_Task directions_. Check these statements against the text below on the home disaster supplies kit: (a) NOAA Weather Radio broadcasts information about natural hazards only; (b) the SAME feature alerts you automatically when a watch or warning is issued for your county; (c) the radio signal can pass through mountains. For each, answer yes if it agrees with the text or no if it does not, and quote the exact words that decide it.

_Reading text_.
★ ★ ★ ★
Home Disaster Supplies Kit

In addition to your Disaster Supplies Kit basics and Evacuation Supplies Kit, gathering the following items will help your family endure home confinement, which often happens following disasters and may include the loss of utilities. Also, consider using a NOAA Weather Radio with the tone-alert feature in your home. NOAA Weather Radio is the best means for receiving warnings from the National Weather Service. The National Weather Service continuously broadcasts updated weather warnings and forecasts that can be received by NOAA Weather Radios sold in many stores. NOAA Weather Radio now broadcasts warning and postevent information for all types of hazards--both natural (such as earthquakes and volcanic activity) and technological (such as chemical releases or oil spills). Working with other federal agencies and the Federal Communications Commission’s new Emergency Alert System, NOAA Weather Radio is an "all hazards" radio network, making it the single source for the most comprehensive weather and emergency information available to the public. Your National Weather Service recommends purchasing a radio that has both a battery backup and a Specific Area Message Encoder (SAME) feature, which automatically alerts you when a watch or warning is issued for your county, giving you immediate information about a life-threatening situation. The average range is 40 miles, depending on topography; the National Weather Radio signal is a line-of-sight signal, which does not bore through hills or mountains.
★ ★ ★ ★
_Excerpted records_.
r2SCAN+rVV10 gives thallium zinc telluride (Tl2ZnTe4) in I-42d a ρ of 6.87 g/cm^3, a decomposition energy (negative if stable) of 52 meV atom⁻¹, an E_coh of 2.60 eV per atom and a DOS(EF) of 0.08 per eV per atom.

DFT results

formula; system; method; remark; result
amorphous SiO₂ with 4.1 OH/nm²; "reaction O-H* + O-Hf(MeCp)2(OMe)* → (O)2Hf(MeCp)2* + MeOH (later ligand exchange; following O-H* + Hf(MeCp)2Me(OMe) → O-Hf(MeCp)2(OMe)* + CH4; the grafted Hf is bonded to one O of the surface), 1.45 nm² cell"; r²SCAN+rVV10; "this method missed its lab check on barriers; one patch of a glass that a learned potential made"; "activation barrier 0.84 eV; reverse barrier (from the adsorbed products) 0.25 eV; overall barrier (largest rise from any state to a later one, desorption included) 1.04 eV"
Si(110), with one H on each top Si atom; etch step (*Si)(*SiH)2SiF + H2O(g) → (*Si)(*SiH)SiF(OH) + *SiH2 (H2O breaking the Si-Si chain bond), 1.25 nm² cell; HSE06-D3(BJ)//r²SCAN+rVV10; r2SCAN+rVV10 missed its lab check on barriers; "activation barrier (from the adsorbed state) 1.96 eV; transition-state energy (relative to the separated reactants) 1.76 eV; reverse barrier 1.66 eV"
★ ★ ★ ★
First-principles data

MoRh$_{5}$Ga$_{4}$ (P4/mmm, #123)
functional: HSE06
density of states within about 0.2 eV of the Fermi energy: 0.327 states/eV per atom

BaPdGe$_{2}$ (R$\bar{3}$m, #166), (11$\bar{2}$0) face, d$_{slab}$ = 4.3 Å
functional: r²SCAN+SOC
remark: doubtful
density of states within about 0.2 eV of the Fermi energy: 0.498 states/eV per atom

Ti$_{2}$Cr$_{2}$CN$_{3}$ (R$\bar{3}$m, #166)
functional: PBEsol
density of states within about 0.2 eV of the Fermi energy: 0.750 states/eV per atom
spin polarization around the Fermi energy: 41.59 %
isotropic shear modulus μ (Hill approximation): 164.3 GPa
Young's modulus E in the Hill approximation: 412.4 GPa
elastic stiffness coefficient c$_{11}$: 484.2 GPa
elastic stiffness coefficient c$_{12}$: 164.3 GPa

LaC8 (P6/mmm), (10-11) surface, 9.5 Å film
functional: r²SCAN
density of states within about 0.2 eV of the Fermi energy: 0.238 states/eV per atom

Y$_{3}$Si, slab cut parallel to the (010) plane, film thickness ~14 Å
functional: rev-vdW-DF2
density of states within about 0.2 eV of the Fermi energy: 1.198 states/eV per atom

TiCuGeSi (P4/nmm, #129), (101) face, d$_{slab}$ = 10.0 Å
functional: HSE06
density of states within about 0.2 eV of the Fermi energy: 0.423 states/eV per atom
★ ★ ★ ★
_Response below_.
(a) No: "all types of hazards--both natural (such as earthquakes and volcanic activity) and technological (such as chemical releases or oil spills)"
(b) Yes: "automatically alerts you when a watch or warning is issued for your county"
(c) No: "does not bore through hills or mountains"